Exercises:
A. List all four equations given under "Answer 1" in the thread on the value of a double sum, in order of appearance.
B. Using the thread on the value of a double sum, answer each of these in a full sentence.
(i) Which product does the person asking guess the problem has something to do with?
(ii) Which expression makes the person asking sense that terms will end up cancelling each other out?
(iii) With what words does "Answer 1" end, after its last equation?

Find the value of $\sum^{\infty}_{n=0} \sum^{n}_{k=0} \frac{2^k}{2^n (k+1)(k+2)}.$

Question

Find the value of $$ \sum^{\infty}_{n=0} \sum^{n}_{k=0} \frac{2^k}{2^n (k+1)(k+2)}. $$ I'm guessing this has something to do with the cauchy product so my first thought was to dissect this series into two seperate ones? I've gotten to the point where i have $$ \sum^{\infty}_{n=0} \sum^{n}_{k=0} a_{n-k} b_{k} = \sum^{\infty}_{n=0} \sum^{n}_{k=0} \frac{2^k}{2^n (k+1)(k+2)} $$ where $\sum^{\infty}_{n=0} a_n $ and $\sum^{\infty}_{n=0} b_n$ would be those smaller series within.. now idk how they would be defined as though. (I can also kind of sense that terms will end up cancelling each other out because of the (k+1)(k+2) but I haven't gotten to the point where I can use that yet (or so I think).)

Answer 1

Consider $a_n= \frac{1}{2^n}$ and $b_n= \frac{1}{(n+1)(n+2)}.$

Then we have

$$\sum^{\infty}_{n=0} \sum^{n}_{k=0} a_{n-k} b_{k} = \sum^{\infty}_{n=0} \sum^{n}_{k=0} \frac{2^k}{2^n (k+1)(k+2)}.$$

Hence

$$\sum^{\infty}_{n=0} \sum^{n}_{k=0} \frac{2^k}{2^n (k+1)(k+2)}= (\sum^{\infty}_{n=0}a_n)(\sum^{\infty}_{n=0}b_n) $$

Your turn !

Stored data:
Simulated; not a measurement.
{"formula": "BaSrAu2Bi2", "space_group": "P-3m1", "property": "electric field gradients and quadrupole couplings", "method": {"name": "r²SCAN+rVV10", "program": "dft", "known_error": "In our tests on 74 crystals, 83 quadrupole couplings of various elements lay typically 10% from the measured ones, and within 25% four times in five, though small ones can be far off."}, "notes": ["The gradients are for atoms at rest. Vzz is the tensor's principal value of largest size. A coupling is the size of eQVzz/h, for the isotope's tabulated quadrupole moment Q (Stone, IAEA, INDC(NDS)-0833, 2021, and for Bi arXiv:2503.19488). The gradients are calculated with harder PAW data than usual, which can change the gradients at elements other than Bi by about a tenth.", "Spin–orbit coupling is left out, which can move the gradients at and beside Au and Bi. In our tests it moved some heavy elements' by next to nothing, and Bi's in Bi₂Se₃ by over half."], "caution": "Some of these results are doubtful; see the notes after them.", "structure": {"cell": {"a": 4.866, "c": 8.967}, "sites": [["Ba", "1a", 0, 0, 0], ["Sr", "1b", 0, 0, 0.5], ["Au", "2d", "1/3", "2/3", 0.2744], ["Bi", "2d", "1/3", "2/3", 0.7457]], "relaxed_in": "r²SCAN+rVV10", "starting_structure": "a calculated one from the Open Quantum Materials Database"}, "values": {"sites": {"Ba": {"Vzz_1e21_V_per_m2": 0.57, "asymmetry": 0.0, "isotope": "137Ba", "quadrupole_coupling_size_MHz": 3.24, "highest_NQR_line_MHz": 1.62}, "Sr": {"Vzz_1e21_V_per_m2": 0.39, "asymmetry": 0.0, "isotope": "87Sr", "quadrupole_coupling_size_MHz": 2.85, "highest_NQR_line_MHz": 0.475}, "Bi": {"Vzz_1e21_V_per_m2": -56.9, "asymmetry": 0.0, "Vzz_axis": "along c", "isotope": "209Bi", "quadrupole_coupling_size_MHz": 581, "highest_NQR_line_MHz": 96.8}}}, "ground_state": {"method": "r²SCAN+rVV10", "program": "dft", "energy_above_hull_meV_per_atom": 0, "magnetic_order": "none"}, "notes_on_the_results": {"notes": ["By Löwdin's projections, Bi's p orbital along the axis of Vzz holds 1.44 electrons, and the two across it 1.20 each on average. These counts move charge from anions to cations, so they compare only between sites with like neighbours, and to about 0.03 electron. In our tests such counts followed large changes of a gradient, but not always those of about 10%.", "At Ba, Sr and Au, a coarser mesh of k-points may change the gradient by up to a quarter, or by 0.04 × 10²¹ V/m² where it is small.", "The remaining notes are on the crystal's structure and ground state.", "The crystal's relaxation began in space group P3m1 with 6 atoms in the primitive cell, and ended within 0.03 Å of the higher symmetry of space group P-3m1."]}, "run_times": {"this_property": ["r²SCAN+rVV10 single point with electric field gradients, 2 runs (6 atoms, 800 eV cutoff): 28 s (1,183 k-points) and 51 s (2,601 k-points) on 16 vCPUs (AMD EPYC).", "r²SCAN+rVV10 single point (6 atoms, 576 k-points): 35 s on 4 vCPUs (AMD EPYC).", "Together these used 23 vCPU-minutes."]}}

Solutions to each task:
A.
- $a_n= \frac{1}{2^n}$
- $b_n= \frac{1}{(n+1)(n+2)}$
- $\sum^{\infty}_{n=0} \sum^{n}_{k=0} a_{n-k} b_{k} = \sum^{\infty}_{n=0} \sum^{n}_{k=0} \frac{2^k}{2^n (k+1)(k+2)}$
- $\sum^{\infty}_{n=0} \sum^{n}_{k=0} \frac{2^k}{2^n (k+1)(k+2)}= (\sum^{\infty}_{n=0}a_n)(\sum^{\infty}_{n=0}b_n)$

B.
(i) The person asking guesses that the problem has something to do with the Cauchy product.
(ii) The expression is (k+1)(k+2).
(iii) It ends with the words "Your turn !"